Raven Hetzler, a New School for Social Research economics student and bargaining committee candidate, hopes to see high voter turnout.

Raven Hetzler, an economics student and bargaining committee candidate. (Photo by Anna Del Savio)

“The administration is watching us,” Hetzler said. “Seeing that people are engaged in this process and care really helps to give our bargaining committee a strong mandate and remind the administration that they’re not just dealing with six people at a table, they’re dealing with the entire collective body of academic student workers.”

In September, the SENS-UAW bargaining committee sat down with university representatives for the first time. The current candidates commended the work of the bargaining committee since that time, noting student surveys conducted by the committee and data processing done on pay records.

For the coming semester, candidates said they hoped to see progress on issues including healthcare, pay raises, tuition waivers, grievance procedures and late pay procedures.

“One of the big focuses has been late pay,” said Louisa Strothman, a sociology student at Lang and bargaining committee candidate, “And making sure, one, that late pay doesn’t happen (which it does and has been), but also that if students are paid late, then the university pays a fee to the students for paying them late. The way students pay a fee for late tuition.”

Hetzler said the union hopes to conclude bargaining by the end of the semester. “The bargaining committee began with the smaller issues, and at the end of last semester we gave them our economic issues,” Hetzler said, listing topics like pay raises, healthcare, and travel reimbursement. “They haven’t gotten back to us on that yet, so I expect that to be a big fight.”

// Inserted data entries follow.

Cu -3.195 15.816 0.005
Te -1.784 4.736 1.484
Te -8.133 11.039 1.489
Te -1.806 11.071 1.502
Te -4.511 14.215 1.506
Te -4.496 7.952 1.581
Si -3.135 6.296 2.964
Si -3.16 12.639 2.972
Cd -3.147 9.434 5.953

One Te vacancy (Ag6Cd6Cu6Si6Te23, charge -1, atomic moments summing to 0.6 μB), relaxed in r2SCAN:
47
Lattice="-9.4622 3.1541 -5.9741 -3.1541 9.4622 5.9741 3.1541 9.4622 -5.9741" pbc="T T T"
Ag -6.245 9.447 -9.066
Te -4.602 11.203 -7.603
Te -7.859 7.734 -7.511
Te -7.798 14.042 -7.528
Cu -6.336 12.39 -6.221
Cu -6.323 6.398 -5.931
Cd -3.089 9.49 -5.934
Te -1.184 11.064 -4.557
Te -7.567 17.363 -4.557
Te 1.417 7.912 -4.525
Te -7.648 11.118 -4.476
Cd -4.941 13.843 -4.484
Te -7.624 4.769 -4.431
Te -4.924 7.958 -4.442
Si -6.161 3.243 -2.97
Si -6.324 9.507 -2.963
Si 0.08 9.47 -3.006
Ag -2.916 12.506 -2.964
Ag -9.438 12.735 -2.979
Si -6.221 15.755 -3.043
Ag -3.248 6.243 -2.864
Ag -9.284 6.508 -2.913
Te -1.561 1.833 -1.594
Te -11.001 10.867 -1.561
Te -4.703 10.944 -1.562
Te -1.559 14.504 -1.604
Te -4.708 17.219 -1.573
Te -1.58 8.185 -1.55
Te -7.883 14.531 -1.5
Te -7.618 8.1 -1.355
Te -4.945 4.681 -1.3
Cu -3.119 3.312 -0.163
Cu -9.365 9.496 -0.121
Cu -3.173 15.833 -0.061
Cd -0.022 6.371 -0.028
Cu -3.23 9.483 0.028
Cd -12.547 12.697 -0.045
Cd -6.319 12.705 -0.007
Cd 0.015 12.684 -0.048
Te -4.601 7.694 1.256
Te -1.741 4.749 1.511
Te -8.06 11.074 1.486
Te -1.8 11.096 1.457
Te -4.508 14.285 1.514
Ag -6.155 9.401 2.829
Si -3.139 6.43 2.854
Si -3.136 12.681 2.943

One Ag vacancy (Ag5Cd6Cu6Si6Te24, charge -1), relaxed in r2SCAN:
47
Lattice="-9.4622 3.1541 -5.9741 -3.1541 9.4622 5.9741 3.1541 9.4622 -5.9741" pbc="T T T"
Ag -6.307 9.456 -8.959
Te -7.817 14.023 -7.64
Te -7.892 7.666 -7.462
Te -4.714 11.255 -7.499
Cd -9.406 15.722 -6.057
Cd -3.158 9.463 -5.968
Cu -6.338 12.667 -6.04
Cd -9.405 3.203 -5.892
Cu -6.368 6.266 -5.918
Te -4.965 7.896 -4.467
Te 1.341 7.882 -4.468
Te -1.334 11.01 -4.467
Te -7.64 11.061 -4.499
Te -4.955 14.213 -4.497
Te -7.657 17.345 -4.493
Te -7.705 4.79 -4.302
Si -6.296 3.145 -3.025
Ag -3.188 6.296 -2.972
Si 0.006 9.445 -2.95
Si -6.323 9.474 -2.983
Ag -9.455 12.601 -2.98
Ag -3.125 12.642 -3.022
Si -6.319 15.766 -3.006
Te -7.958 8.059 -1.692
Te -1.561 1.806 -1.479
Te -4.736 4.488 -1.488
Te -1.59 8.074 -1.496
Te -11.064 10.833 -1.497
Te -4.709 10.846 -1.543
Te -7.901 14.428 -1.499
Te -1.575 14.426 -1.514
Te -4.742 17.122 -1.514
Cd -6.362 6.374 -0.094
Cu -9.413 9.428 -0.069
Cu -3.166 9.47 -0.005
Cd -6.304 12.612 -0.011
Cu -3.172 15.763 0.001
Cu -3.121 3.203 0.051
Cd -0.052 6.261 0.084
Te -4.544 7.896 1.495
Te -8.088 11.007 1.49
Te -1.784 11.049 1.494
Te -4.513 14.183 1.528
Te -1.76 4.673 1.667
Si -3.163 6.316 2.952
Ag -6.292 9.476 3.01
Si -3.144 12.608 2.993

One Si vacancy (Ag6Cd6Cu6Si5Te24, charge -4), loosely relaxed in r2SCAN:
47
Lattice="-9.4622 3.1541 -5.9741 -3.1541 9.4622 5.9741 3.1541 9.4622 -5.9741" pbc="T T T"
Cd -6.305 12.596 -11.922
Ag -6.192 9.379 -9.082
Si -3.147 12.553 -8.949
Ag -6.349 15.778 -8.809
Te -7.869 7.638 -7.476
Te -4.678 11.184 -7.475
Te -7.904 13.947 -7.336
Cd -2.951 9.353 -6.072
Cu -6.319 6.132 -5.982
Cd -9.419 9.467 -5.975
Cu -0.013 12.619 -5.973
Cu -6.481 18.958 -5.967
Cu -6.141 12.606 -5.937
Cd -3.268 15.563 -5.893
Cd -9.402 16.022 -5.91
Te -4.986 7.889 -4.548
Te -7.632 11.044 -4.453
Te -7.715 4.711 -4.356
Te 1.383 7.875 -4.388
Te -1.341 11.043 -4.412
Te -5.055 14.24 -4.371
Te -7.557 17.294 -4.422
Ag -3.13 6.337 -3.095
Ag -3.269 12.626 -3.136
Si -6.307 9.418 -2.985
Si 0.05 9.497 -2.953
Si -0.042 15.792 -3.001
Ag -9.389 12.75 -2.902
Ag -3.176 18.826 -2.817
Te -4.699 4.522 -1.57
Te -11.045 10.896 -1.61
Te -1.634 14.433 -1.575
Te -7.834 14.53 -1.587
Te -4.78 17.012 -1.598
Te -1.568 1.79 -1.518
Te -1.581 8.118 -1.514
Te -4.786 10.842 -1.492
Te -7.879 8.136 -1.432
Cd -6.531 12.704 -0.087
Cu -3.189 9.495 0.004
Cu -3.163 15.899 -0.033
Te -4.489 14.177 1.427
Te -1.788 4.736 1.525
Te -4.541 7.852 1.451
Te -8.117 10.986 1.527
Te -1.79 11.101 1.462
Si -3.16 12.638 2.958

One Si vacancy (Ag6Cd6Cu6Si5Te24, charge -3, atomic moments summing to 0.7 μB), relaxed in r2SCAN:
47
Lattice="-9.4622 3.1541 -5.9741 -3.1541 9.4622 5.9741 3.1541 9.4622 -5.9741" pbc="T T T"
Cd -6.305 12.613 -11.922
Ag -6.194 9.371 -9.022
Si -3.148 12.567 -8.946
Ag -6.344 15.778 -8.833
Te -7.856 7.627 -7.468
Te -4.666 11.177 -7.457
Te -7.905 13.941 -7.375
Cu -6.295 6.122 -5.99
Cd -2.937 9.337 -6.044
Cd -9.422 9.469 -5.975
Cu -6.173 12.598 -5.956
Cu -0.009 12.612 -5.975
Cu -6.458 18.937 -5.985
Cd -3.266 15.614 -5.904
Cd -9.397 15.955 -5.908
Te -4.983 7.885 -4.547
Te -7.704 4.72 -4.365
Te 1.388 7.868 -4.399
Te -7.646 11.052 -4.444
Te -1.355 11.06 -4.405
Te -5.091 14.256 -4.413
Te -7.539 17.286 -4.439
Ag -3.14 6.319 -3.09
Ag -3.276 12.663 -3.08
Si -6.293 9.435 -2.998
Si 0.027 9.481 -2.959
Ag -9.401 12.741 -2.88
Ag -3.174 18.842 -2.832
Te -11.054 10.883 -1.589
Te -7.817 14.533 -1.614
Te -4.768 17.019 -1.611
Te -1.567 1.796 -1.523
Te -4.709 4.527 -1.546
Te -7.872 8.142 -1.461
Te -1.594 8.109 -1.517
Te -4.785 10.859 -1.488
Te -1.624 14.431 -1.55
Cd -6.547 12.708 -0.082
Cu -3.187 9.501 0.001
Cu -3.161 15.89 -0.036
Te -4.495 14.176 1.422
Te -1.79 4.733 1.521
Te -4.539 7.866 1.462
Te -8.126 10.988 1.533
Te -1.787 11.083 1.48
Si -3.191 6.325 2.969
Si -3.16 12.643 2.958

One interstitial Te atom (Ag6Cd6Cu6Si6Te25, charge -2), loosely relaxed in r2SCAN:
49
Lattice="-9.4622 3.1541 -5.9741 -3.1541 9.4622 5.9741 3.1541 9.4622 -5.9741" pbc="T T T"
Ag -6.255 15.518 -9.029
Ag -6.179 9.511 -8.892
Te -4.587 11.35 -7.589
Te -7.825 7.705 -7.496
Te -7.889 13.915 -7.446
Cu -6.514 18.566 -6.141
Cd -9.413 9.497 -6.022
Cd -3.215 9.559 -5.958
Cu -6.13 12.648 -6.012
Cu -6.358 6.386 -5.869
Cd -3.304 16.173 -5.667
Te -7.534 4.628 -4.471
Te -1.264 11.033 -4.464
Te -7.57 11.068 -4.541
Te -7.814 17.198 -4.464
Te -4.923 7.909 -4.39
Te 1.444 7.912 -4.431
Te -4.969 14.266 -4.381
Te -3.465 4.165 -3.838
Si -5.807 3.253 -3.052
Si 0.006 9.42 -2.984
Si -6.298 9.486 -3.021
Ag -3.067 12.644 -3.017
Ag -9.333 12.364 -2.903
Si -6.421 15.721 -2.928
Ag -3.249 18.945 -2.935
Ag -3.686 6.442 -2.343
Te -7.912 8.035 -1.669
Te -1.556 1.873 -1.579
Te -8.088 14.464 -1.551
Te -1.607 8.082 -1.51
Te -11.062 10.758 -1.459
Te -4.763 10.903 -1.535
Te -1.497 14.462 -1.544
Te -4.83 17.124 -1.447
Te -5.083 4.551 -0.763
Cd -6.886 12.246 -0.254
Cu -3.169 9.529 -0.055
Cd 0.003 0.104 -0.049
Cu -3.029 3.244 0.046
Cd -0.129 12.483 -0.002
Cu -3.045 15.968 -0.046
Te -3.829 13.771 0.921
Te -8.376 10.553 1.432
Te -1.61 4.732 1.541
Te -4.43 8.042 1.633
Te -1.641 10.756 1.611
Si -3.068 6.298 2.91
Si -2.94 12.543 2.895

One interstitial Te atom (Ag6Cd6Cu6Si6Te25, charge -1, atomic moments summing to 0.6 μB), loosely relaxed in r2SCAN:
49
Lattice="-9.4622 3.1541 -5.9741 -3.1541 9.4622 5.9741 3.1541 9.4622 -5.9741" pbc="T T T"
Ag -6.226 15.568 -9.023
Ag -6.194 9.499 -8.937
Te -4.597 11.315 -7.607
Te -7.846 7.703 -7.538
Te -7.86 13.911 -7.495
Cu -6.488 18.65 -6.086
Cd -9.413 9.46 -6.003
Cd -3.199 9.523 -5.991
Cu -6.146 12.629 -6.041
Cu -6.386 6.378 -5.924
Cd -3.308 16.152 -5.711
Te -7.535 4.634 -4.487
Te -1.292 11.005 -4.466
Te -7.597 11.083 -4.548
Te -7.769 17.202 -4.466
Te -4.977 7.93 -4.445
Te 1.406 7.87 -4.448
Te -4.948 14.232 -4.421
Te -3.378 4.336 -3.691
Si -5.891 3.206 -3.058
Si 0.013 9.412 -2.998
Si -6.326 9.494 -3.044
Ag -3.101 12.603 -3.015
Si -6.373 15.711 -2.951
Ag -9.352 12.415 -2.927
Ag -3.189 18.927 -2.886
Ag -3.733 6.648 -2.321
Te -7.933 8.077 -1.647
Te -1.515 14.419 -1.556
Te -1.56 1.86 -1.513
Te -1.561 8.108 -1.474
Te -11.058 10.786 -1.459
Te -4.771 10.864 -1.548
Te -8.042 14.46 -1.541
Te -4.797 17.091 -1.457
Te -5.041 4.537 -0.852
Cd -6.792 12.33 -0.212
Cd -0.004 0.06 -0.015
Cu -3.175 9.518 -0.046
Cd -0.063 12.483 -0.029
Cu -3.075 15.86 -0.035
Cu -3.061 3.222 0.111
Te -3.969 13.694 0.947
Te -8.266 10.606 1.441
Te -1.643 4.736 1.568
Te -4.434 8.009 1.626
Te -1.645 10.794 1.577
Si -2.973 12.49 2.934
Si -3.081 6.301 2.951

One interstitial Te atom (Ag6Cd6Cu6Si6Te25, charge -3, atomic moments summing to 0.6 μB), loosely relaxed in r2SCAN:
49
Lattice="-9.4622 3.1541 -5.9741 -3.1541 9.4622 5.9741 3.1541 9.4622 -5.9741" pbc="T T T"
Ag -6.249 15.508 -9.041
Ag -6.136 9.538 -8.885
Te -7.799 7.747 -7.567
Te -4.584 11.358 -7.575
Te -7.882 13.921 -7.451
Cu -6.493 18.553 -6.149
Cd -9.379 9.471 -6.043
Cd -3.229 9.564 -5.965
Cu -6.159 12.621 -6.016
Cu -6.415 6.416 -5.896
Cd -3.317 16.163 -5.623
Te -7.544 4.63 -4.497
Te -7.599 11.068 -4.512
Te -7.809 17.189 -4.469
Te -4.946 7.905 -4.409
Te 1.434 7.892 -4.413
Te -1.302 11.034 -4.424
Te -4.99 14.242 -4.38
Te -3.39 4.176 -3.838
Si -5.748 3.296 -3.054
Si 0.008 9.421 -2.978
Si -6.306 9.475 -3.019
Ag -3.085 12.67 -2.992
Ag -9.356 12.373 -2.876
Si -6.434 15.703 -2.919
Ag -3.282 18.944 -2.882
Ag -3.672 6.478 -2.389
Te -7.904 8.007 -1.669
Te -1.474 14.49 -1.575
Te -1.644 1.828 -1.519
Te -1.588 8.061 -1.517
Te -4.766 10.891 -1.538
Te -8.101 14.461 -1.526
Te -11.066 10.759 -1.437
Te -4.844 17.114 -1.438
Te -5.022 4.631 -0.769
Cd -6.88 12.236 -0.235
Cu -3.156 9.513 -0.078
Cu -3.045 15.963 -0.054
Cd -0.032 0.108 -0.033
Cd -0.147 12.491 -0.008
Cu -3.065 3.236 0.12
Te -3.737 13.707 0.809
Te -8.367 10.545 1.436
Te -1.586 4.741 1.548
Te -4.44 8.078 1.641
Te -1.621 10.734 1.584
Si -3.048 6.33 2.885
Si -2.967 12.521 2.878

One interstitial Ag atom (Ag7Cd6Cu6Si6Te24, charge +1), relaxed in r2SCAN:
49
Lattice="-9.4622 3.1541 -5.9741 -3.1541 9.4622 5.9741 3.1541 9.4622 -5.9741" pbc="T T T"
Ag -6.165 9.648 -9.003
Te -7.897 7.668 -7.505
Te -7.786 13.923 -7.548
Te -4.649 11.3 -7.447
Cd -9.348 15.66 -6.069
Cu -6.288 6.325 -6.006
Cd -9.457 9.498 -5.972
Cd -3.108 9.453 -5.954
Cu -6.273 12.605 -5.954
Cu -0.021 12.645 -5.964
Te -7.633 4.757 -4.474
Te -4.963 7.91 -4.494
Te 1.339 7.947 -4.531
Te -7.653 11.055 -4.469
Te -4.934 14.212 -4.475
Te -7.635 17.342 -4.491
Te -1.349 11.063 -4.45
Si -6.272 3.182 -3.008
Ag -9.428 6.353 -3.011
Ag -3.194 6.385 -2.97
Si -6.31 9.47 -3.007
Si -0.009 9.477 -2.993
Ag -9.454 12.637 -3.017
Ag -3.186 12.606 -2.998
Si -6.294 15.758 -2.992
Ag -3.147 18.918 -2.976
Te -1.539 14.383 -1.564
Te -1.62 1.77 -1.462
Te -4.709 4.539 -1.521
Te -7.871 8.121 -1.517
Te -1.571 8.127 -1.513
Te -11.003 10.832 -1.535
Te -4.733 10.821 -1.526
Te -7.889 14.419 -1.537
Te -4.719 17.118 -1.517
Cd -6.35 12.581 -0.053
Cd -6.289 6.325 -0.016
Cu -9.451 9.485 -0.017
Cu -3.178 9.462 -0.018
Cd -12.542 12.642 -0.032
Cu -3.196 15.711 -0.028
Te -1.784 4.744 1.491
Te -4.502 7.897 1.511
Te -8.102 11.029 1.519
Te -1.83 11.046 1.495
Te -4.596 14.169 1.544
Ag -1.52 14.306 1.485
Si -3.116 6.337 2.956
Si -3.222 12.577 3.018

One interstitial Cd atom (Ag6Cd7Cu6Si6Te24, charge +2), relaxed in r2SCAN:
49
Lattice="-9.4622 3.1541 -5.9741 -3.1541 9.4622 5.9741 3.1541 9.4622 -5.9741" pbc="T T T"
Ag -6.054 9.836 -9.14
Te -7.78 13.883 -7.551
Te -7.965 7.636 -7.498
Te -4.635 11.329 -7.394
Cd -9.347 15.602 -6.108
Cu -6.336 6.333 -5.984
Cd -3.132 9.438 -5.91
Cu -6.297 12.598 -5.908
Cu -0.046 12.635 -5.928
Te 1.301 7.987 -4.552
Te -5.002 7.91 -4.474
Te -4.975 14.239 -4.457
Te -7.665 17.334 -4.498
Te -7.651 4.769 -4.427
Te -7.679 11.047 -4.445
Te -1.373 11.059 -4.414
Si -6.268 3.199 -2.971
Ag -9.451 6.364 -2.979
Si -6.344 9.464 -2.977
Ag -9.481 12.64 -3.012
Ag -3.263 12.582 -3.008
Ag -3.202 18.882 -2.951
Ag -3.245 6.396 -2.939
Si -0.062 9.471 -2.945
Si -6.339 15.739 -2.941
Te -1.562 14.344 -1.569
Te -4.713 4.549 -1.479
Te -7.899 8.118 -1.481
Te -1.611 8.115 -1.477
Te -11.016 10.83 -1.515
Te -4.76 10.812 -1.503
Te -7.943 14.414 -1.501
Te -4.751 17.091 -1.473
Te -1.684 1.715 -1.413
Cd -6.302 6.337 0.01
Cd -0.021 6.35 0.034
Cu -9.455 9.506 0.007
Cu -3.202 9.472 0.011
Cd -6.376 12.575 -0.044
Cd -12.507 12.664 -0.025
Cu -3.22 15.66 0.006
Te -1.807 4.734 1.515
Te -4.519 7.906 1.544
Te -1.863 11.066 1.52
Cd -1.445 14.396 1.523
Te -8.115 11.035 1.556
Te -4.632 14.151 1.598
Si -3.126 6.345 2.969
Si -3.309 12.515 3.084

One interstitial Si atom (Ag6Cd6Cu6Si7Te24, charge +2), loosely relaxed in r2SCAN:
49
Lattice="-9.4622 3.1541 -5.9741 -3.1541 9.4622 5.9741 3.1541 9.4622 -5.9741" pbc="T T T"
Cd -6.365 12.623 -11.835
Ag -6.332 9.453 -8.906
Si -3.198 12.637 -8.919
Ag -6.328 15.753 -8.92
Te -4.765 11.277 -7.462
Te -7.935 7.679 -7.448
Te -7.909 13.984 -7.442
Cd -3.308 15.732 -6.093
Cu -6.367 6.322 -5.965
Cd -3.188 9.486 -5.964
Cu -6.316 12.654 -5.958
Cd -9.433 15.851 -6.024
Cu -6.353 18.966 -5.966
Cd -9.482 9.468 -5.918
Cu -0.079 12.67 -5.891
Te -4.962 7.864 -4.469
Te -7.623 11.035 -4.472
Te -7.678 4.746 -4.431
Te 1.31 7.875 -4.384
Te -1.378 11.036 -4.438
Te -4.971 14.207 -4.434
Te -7.677 17.392 -4.445
Ag -3.21 18.876 -3.066
Ag -3.173 6.326 -2.956
Si -6.325 9.418 -3.016
Ag -3.06 12.725 -3.037
Si -6.319 15.812 -3
Si -0.028 9.484 -2.945
Ag -9.373 12.545 -2.94
Si 0.053 15.788 -2.909
Te -4.709 10.892 -1.603
Te -4.748 4.535 -1.495
Te -1.603 8.108 -1.473
Te -7.946 8.164 -1.517
Te -11.062 10.907 -1.462
Te -7.938 14.489 -1.544
Te -1.592 14.49 -1.482
Te -4.75 17.158 -1.499
Te -1.651 1.808 -1.426
Cu -3.133 9.534 0.025
Cd -6.376 12.745 -0.037
Cu -3.181 15.827 0.023
Si -4.698 10.706 1.387
Te -4.516 7.795 1.452
Te -8.15 11.1 1.495
Te -4.508 14.23 1.526
Te -1.818 4.745 1.566
Te -1.715 11.067 1.6
Si -3.213 12.623 3.034

One interstitial Si atom (Ag6Cd6Cu6Si7Te24, charge +1, atomic moments summing to 0.6 μB), loosely relaxed in r2SCAN:
49
Lattice="-9.4622 3.1541 -5.9741 -3.1541 9.4622 5.9741 3.1541 9.4622 -5.9741" pbc="T T T"
Cd -6.348 12.579 -11.802
Ag -6.364 9.398 -8.875
Si -3.197 12.661 -8.919
Te -8.042 7.572 -7.58
Te -4.762 11.266 -7.48
Te -7.873 13.971 -7.487
Cu -6.433 6.338 -6.041
Cd -3.192 9.469 -5.973
Cu -6.313 12.631 -5.963
Cd -9.365 15.832 -6.025
Cd -3.228 15.794 -6.014
Cu -0.13 12.675 -5.833
Te -5.003 7.851 -4.519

Former corporate lawyer and PhD candidate running for the bargaining committee, Michael Dobson. (Photo by Anna Del Savio)

Michael Dobson, a politics PhD candidate at NSSR running for a seat on the bargaining committee, said the university administration is missing an opportunity to benefit from union negotiations. “I think if you don’t take seriously student concerns, it’s a self-defeating thing. The university spends so much money advertising, promoting the university,” Dobson said. “And yet, they don’t seem to want to take advantage of this moment and opportunity to be a national leader in how they look after students.”

With some of the candidates, their advocacy experience is not just limited to their work at The New School. Dobson, for example, worked as a corporate lawyer in New Zealand and as a legal advisor to the Marshall Islands for the United Nations Climate Change Conference that led to the Paris Climate Agreement, two experiences he said made him an effective negotiator. Hetzler became involved with the SENS-UAW organizing committee when he enrolled at The New School in Fall 2016.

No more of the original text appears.